Cynthia Meyers, College of Mount Saint Vincent
Abstract:
The so-called Creative Revolution looms large in the lore of the American advertising industry. Beginning in the late 1950s, many national brands shifted from the long dominant “hard sell” advertising strategy, which explained various product attributes in visually busy ad layouts, to the “soft sell” strategy, which focused on appealing to consumers’ emotions or sense of humor in aesthetically minimalist ad layouts (most famously, in a Doyle Dane Bernbach Volkswagen ad headlined “Lemon”). Thomas Frank (Conquest of Cool) and Samuel W. Franklin (The Cult of Creativity) argue the Creative Revolution served to manage consumer cynicism in an era of saturated markets. However, there was significant contemporaneous resistance to the Creative Revolution within the ad industry. Relying on archival material from the Hagley Museum & Library, I analyze how the leadership of the traditionalist ad agencies criticized the new creative agencies for their concerns with aesthetics, cleverness, and irony. Such “creative” advertising attracted attention but did not sell products, critics such as Batten, Barton, Durstine & Osborn president Tom Dillon argued, in part because it relied on entertaining consumers rather than enumerating product attributes.
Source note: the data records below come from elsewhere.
La2NiS (space group Cmcm)
functional: r²SCAN
small-sphere absorption in water over the 400–700 nm range: 29 μm²/μm³
small-sphere absorption in water over the 700–1350 nm range: 7.2 μm²/μm³

Sc3Pd2Au3 (space group P-62m)
functional: r²SCAN
small-sphere absorption in water over the 400–700 nm range: 20 μm²/μm³
small-sphere absorption in water over the 700–1350 nm range: 6.0 μm²/μm³

LaPdSbH (space group P3m1)
functional: r²SCAN
small-sphere absorption in water over the 400–700 nm range: 15 μm²/μm³
small-sphere absorption in water over the 700–1350 nm range: 11 μm²/μm³

DyAlGe (space group Cmcm)
functional: r²SCAN
small-sphere absorption in water over the 400–700 nm range: 11 μm²/μm³
small-sphere absorption in water over the 700–1350 nm range: 4.4 μm²/μm³

Sr3Au4Al4 (space group Immm)
functional: r²SCAN
small-sphere absorption in water over the 400–700 nm range: 21 μm²/μm³
small-sphere absorption in water over the 700–1350 nm range: 6.6 μm²/μm³

Ti2V2Al3 (space group Cmmm)
functional: r²SCAN
small-sphere absorption in water over the 400–700 nm range: 14 μm²/μm³
small-sphere absorption in water over the 700–1350 nm range: 4.7 μm²/μm³

BaCaAg10 (space group Pmmm)
functional: r²SCAN
small-sphere absorption in water over the 400–700 nm range: 54 μm²/μm³
small-sphere absorption in water over the 700–1350 nm range: 3.4 μm²/μm³

Sr4Ge5Si2 (space group P2/m)
functional: r²SCAN
small-sphere absorption in water over the 400–700 nm range: 14 μm²/μm³
small-sphere absorption in water over the 700–1350 nm range: 8.9 μm²/μm³

Mn2CoSi (space group I4/mmm)
functional: r²SCAN
small-sphere absorption in water over the 400–700 nm range: 9.4 μm²/μm³
small-sphere absorption in water over the 700–1350 nm range: 4.2 μm²/μm³

ScCuIn (space group P-6m2)
functional: r²SCAN
small-sphere absorption in water over the 400–700 nm range: 21 μm²/μm³
small-sphere absorption in water over the 700–1350 nm range: 5.9 μm²/μm³

K3Ag (space group Fm-3m)
functional: r²SCAN
small-sphere absorption in water over the 400–700 nm range: 83 μm²/μm³
small-sphere absorption in water over the 700–1350 nm range: 6.7 μm²/μm³

Sr2Zn4Ga (space group P2_1/m)
functional: r²SCAN
small-sphere absorption in water over the 400–700 nm range: 19 μm²/μm³
small-sphere absorption in water over the 700–1350 nm range: 4.9 μm²/μm³

ScPS (space group Pnma)
functional: r²SCAN
small-sphere absorption in water over the 400–700 nm range: 5.9 μm²/μm³
small-sphere absorption in water over the 700–1350 nm range: 1.9 μm²/μm³

CaCuZn (space group C2/m)
functional: r²SCAN
small-sphere absorption in water over the 400–700 nm range: 24 μm²/μm³
small-sphere absorption in water over the 700–1350 nm range: 4.8 μm²/μm³

ZrNi5Si (space group P4/mmm)
functional: r²SCAN
small-sphere absorption in water over the 400–700 nm range: 11 μm²/μm³
small-sphere absorption in water over the 700–1350 nm range: 2.5 μm²/μm³

FeNi2ZnC (space group P4/mmm)
functional: r²SCAN
small-sphere absorption in water over the 400–700 nm range: 18 μm²/μm³
small-sphere absorption in water over the 700–1350 nm range: 4.3 μm²/μm³

YSc2In (space group P4/mmm)
functional: r²SCAN
small-sphere absorption in water over the 400–700 nm range: 24 μm²/μm³
small-sphere absorption in water over the 700–1350 nm range: 5.3 μm²/μm³

YSc2Zr (space group Amm2)
functional: r²SCAN
small-sphere absorption in water over the 400–700 nm range: 16 μm²/μm³
small-sphere absorption in water over the 700–1350 nm range: 4.9 μm²/μm³

Sr3Pd2Cu2Ge4 (space group Immm)
functional: r²SCAN
small-sphere absorption in water over the 400–700 nm range: 26 μm²/μm³
small-sphere absorption in water over the 700–1350 nm range: 9.6 μm²/μm³

MgZn4Ga4 (space group I4/mmm)
functional: r²SCAN
small-sphere absorption in water over the 400–700 nm range: 4.1 μm²/μm³
small-sphere absorption in water over the 700–1350 nm range: 1.1 μm²/μm³

Zr3NbN4 (space group R-3m)
functional: r²SCAN
small-sphere absorption in water over the 400–700 nm range: 52 μm²/μm³
small-sphere absorption in water over the 700–1350 nm range: 0.98 μm²/μm³

TiNiZn2 (space group I4/mmm)
functional: r²SCAN
small-sphere absorption in water over the 400–700 nm range: 14 μm²/μm³
small-sphere absorption in water over the 700–1350 nm range: 5.6 μm²/μm³

LaMgNiSi2 (space group I-4m2)
functional: r²SCAN
small-sphere absorption in water over the 400–700 nm range: 14 μm²/μm³
small-sphere absorption in water over the 700–1350 nm range: 6.3 μm²/μm³

CuZnSe2 (space group Pmn2_1)
functional: r²SCAN
small-sphere absorption in water over the 400–700 nm range: 13 μm²/μm³
small-sphere absorption in water over the 700–1350 nm range: 27 μm²/μm³

cubic Laves phase PuAl2
functional: r²SCAN
small-sphere absorption in water over the 400–700 nm range: 13 μm²/μm³
small-sphere absorption in water over the 700–1350 nm range: 5.0 μm²/μm³

NbRuPd2 (space group Pmma)
functional: r²SCAN
small-sphere absorption in water over the 400–700 nm range: 8.0 μm²/μm³
small-sphere absorption in water over the 700–1350 nm range: 3.1 μm²/μm³

SrIn4 (space group C2/m)
functional: r²SCAN
small-sphere absorption in water over the 400–700 nm range: 11 μm²/μm³
small-sphere absorption in water over the 700–1350 nm range: 3.9 μm²/μm³

La5ScZn6 (space group Immm)
functional: r²SCAN
small-sphere absorption in water over the 400–700 nm range: 18 μm²/μm³
small-sphere absorption in water over the 700–1350 nm range: 5.2 μm²/μm³

WMn5 (space group F-43m)
functional: r²SCAN
small-sphere absorption in water over the 400–700 nm range: 9.5 μm²/μm³
small-sphere absorption in water over the 700–1350 nm range: 2.8 μm²/μm³

VFe2Zn (space group P4/mmm)
functional: r²SCAN
small-sphere absorption in water over the 400–700 nm range: 11 μm²/μm³
small-sphere absorption in water over the 700–1350 nm range: 3.0 μm²/μm³

BaNi (space group P6_3/mmc)
functional: r2SCAN+rVV10
small-sphere absorption in water over the 400–700 nm range: 19 μm²/μm³
small-sphere absorption in water over the 700–1350 nm range: 8.5 μm²/μm³

TiNiGa (space group P-62m)
functional: r²SCAN
small-sphere absorption in water over the 400–700 nm range: 11 μm²/μm³
small-sphere absorption in water over the 700–1350 nm range: 3.1 μm²/μm³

Computed values

At the OFR2 level, Pb2CdSnTe4 (#160) shows a ΔHf of -0.39 eV per atom.

According to r²SCAN, KTlS2 (#187) has a CBM effective mass of 0.34 m_0.

At the MACE-MPA-0 (machine-learned potential) level, In4Sb3Bi (P-43m) (+4.5% biaxial strain in the (001) plane) shows a mean atomic volume of 37.8 A^3/atom.

According to GFN1-xTB (tight binding), GaAl5P5As (Cm) (-1% biaxial strain in the (001) plane) has a mean atomic volume of 21.3 A^3/atom.

At the PET-MAD-S 1.6 (machine-learned potential) level, In2GaTe3 (P-3m1) shows a Hill shear modulus of 19.05 GPa, a Young's modulus (Voigt–Reuss–Hill average) of 49.16 GPa, a C11 of 62.90 GPa, a C12 of 23.82 GPa, a C13 of 29.21 GPa and a C33 of 61.28 GPa.

According to GGA-PBEsol, Co2FePb (#225) has an elastic-constant Debye temperature TD of 241.6 K.

At the GGA-PBEsol level, ScZr3 (Pmm2) shows an aggregate shear-wave velocity VS of 2.767 km/s and an elastic-constant Debye temperature TD of 325.0 K.

At the GGA-PBEsol level, Cd2TiO4 (C2/m) (remark: doubtful: two programs disagree under PBEsol) shows a directionally averaged hole effective mass (harmonic mean) of 2.746 m_0.

According to SCAN, MgScNiCu (#216) has an electronic density of states near the Fermi level (within about 0.2 eV) of 0.624 states/eV per atom and an average band velocity magnitude at EF of 5.697 10⁵ m/s.

Experiment gives SnS (Pnma) a bulk modulus of 36.6 GPa (synchrotron powder XRD under pressure). According to GGA-PBEsol, α-stannous sulfide (#62) (remark: doubtful: it relaxed to a cell whose proportions differ from the given one's by over 8%) has a bulk modulus B of 38 GPa.

According to HSE, YRhIn2 (Cmcm) (+1.6% biaxial strain in the (100) plane) (remark: without LO-TO splitting) has a highest-frequency Γ mode without LO–TO splitting of 176 cm^-1.

In experiments on BP (zinc blende, F-43m), the highest zone-centre phonon is 794 cm⁻¹ (300 K, Raman scattering). At the r2SCAN+rVV10 level, boron monophosphide (#187) (remark: without LO-TO splitting) shows a highest-frequency Γ mode without LO–TO splitting of 987 cm^-1.

At the LDA level, SrInClBr2 (#11) shows a CBM effective mass of 0.99 m_0.

At the r²SCAN level, Fe8Ga2AlZn (#2) shows a ΔHf of -0.13 eV per atom.

At the r2SCAN+D3(BJ) level, pyrite-type SiN2 (-2% uniaxial strain parallel to [111]) (remark: without LO-TO splitting) shows a highest-frequency Γ mode without LO–TO splitting of 1066 cm^-1.

At the MACE-MPA-0 (machine-learned potential) level, Mn2CoAl (F-43m) (+0.5% uniaxial strain along [001]) (remark: without LO-TO splitting) shows a highest-frequency Γ mode without LO–TO splitting of 277 cm^-1.

At the MACE-MPA-0 (machine-learned potential) level, Cs3TaS2Se2 (Fmm2) (-1% biaxial strain in the (001) plane) shows a mean atomic volume of 39.2 A^3/atom.

According to LDA, PdNiAgIn2 (#156) has an electronic density of states near the Fermi level (within about 0.2 eV) of 0.513 states/eV per atom.

According to LDA, Hg2Zn3STe4 (R3m) has a calculated energy band gap of 0.00 eV.

At the HISS level, Ta3Ga (#223) shows a calculated energy band gap of 0.00 eV.

According to GGA-PBEsol, calcium disilicide (#191) (lattice parameters set to BaSi2 values) has an electronic density of states near the Fermi level (within about 0.2 eV) of 0.543 states/eV per atom.

At the HISS level, RuAl7 (#65) shows a mean atomic volume of 14.9 A^3/atom.

At the LDA level, BaSrGe4As4 (P2/m) shows a mean atomic volume of 23.6 A^3/atom.

According to r²SCAN, Sc2ZrPd2Pt (Immm) has an electronic density of states near the Fermi level (within about 0.4 eV) of 0.506 states/eV per atom and an ω_max(Γ) of the simulation cell of 229.9 cm^-1.

According to PET-OMat-S (machine-learned potential), Hf3TiC2N2 (Cmmm) has a ΔHf of -1.41 eV per atom.

At the r2SCAN50+SOC level, CdZn3SSe3 (#8) shows a calculated smallest direct gap of 4.652 eV.

According to GGA-PBEsol, Cr4PtGaS8 (F-43m) has a mean atomic volume of 17.0 A^3/atom.

At the HSE12+SOC level, TiCuGe (#189) (lattice parameters set to TiPdGe values) shows an electronic density of states near the Fermi level (within about 0.2 eV) of 0.570 states/eV per atom.

At the r²SCAN level, BTaO4 (#216) (remark: without LO-TO splitting) shows a highest-frequency Γ mode without LO–TO splitting of 1163 cm^-1.

At the r²SCAN level, NaLiAg2HfS4 (#111) (under biaxial strain of -1% in the (001) plane) (remark: without LO-TO splitting) shows a highest-frequency Γ mode without LO–TO splitting of 433 cm^-1.

At the GGA-PBEsol level, Rb2ZrI6 (#225) shows a calculated smallest direct gap of 1.606 eV.

According to r²SCAN, NiPd5 (#189) (remark: doubtful: two programs disagree under PBEsol) has a net magnetization of 0.45 Bohr magnetons per atom.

Dillon dismissed what he called “the triumph of creativity over communication.” Underlying these debates over advertising strategies was a more basic question. Was advertising’s purpose to educate consumers about products—the longtime belief of practitioners such as Dillon? Or, in an era of market segmentation, brand extensions, and issues around product parity, was its purpose to engage consumers’ emotions in order to build brand images? The new creatives claimed their sophisticated ads served to elevate advertising into an art form. Traditionalists, on the other hand, deplored them for undermining advertising’s more important public purpose: to increase sales, expand the economy, and help build wealth for the American people. [SAM note: potential chairs/comments suggested by Cynthia: Michael Stamm, Jennifer Black, Richard John, Shannan Clark, Pam Laird, Joseph Turow]
2023 Detroit, MI, United States
"Television and Reinvention in American Advertising Agencies, 1950s-60s"
Cynthia Meyers, College of Mount Saint Vincent
Abstract:
Advertising histories usually characterize the 1960s as a time of “Creative Revolution,” during which ad strategies shifted away from product information and toward humor and emotional appeals. However, during this time agencies also radically redesigned their approach to broadcast advertising. After having overseen single-sponsored radio programs for clients in the 1930s-40s, assuring clients that sponsorship built good will among audiences, in the 1950s the expense of television production forced ad agencies out of program production. However, despite agencies' loss of program control, television turned out to be agencies’ most profitable medium yet. For example, in 1952 the agency BBDO counted “billings” (amount of media time and space bought by clients) of $118M, of which radio/TV together accounted for $40M or 34% (mostly radio). By 1963, BBDO’s total billings were $248M, over twice as high, and radio/TV billings of $116M accounted for 47% (mostly television). As agencies shifted airtime buying from 30-60 minute blocks for sponsored programs to interstitial minutes during a variety of network-controlled programs, the subsequent increase in cost per thousand viewers also increased agency commissions. As it became clear that television would account for roughly half of agency revenues, many agencies dramatically reorganized their broadcasting and media departments, and the center of power within agencies often shifted to television department executives. Relying on archival documentation from agencies such as J. Walter Thompson, BBDO, and Foote Cone Belding, this paper analyzes the ways in which television’s rapid growth in the 1950s and 1960s led to a transformation of American advertising agencies that was at least as consequential as the celebrated campaigns of the “Creative Revolution.”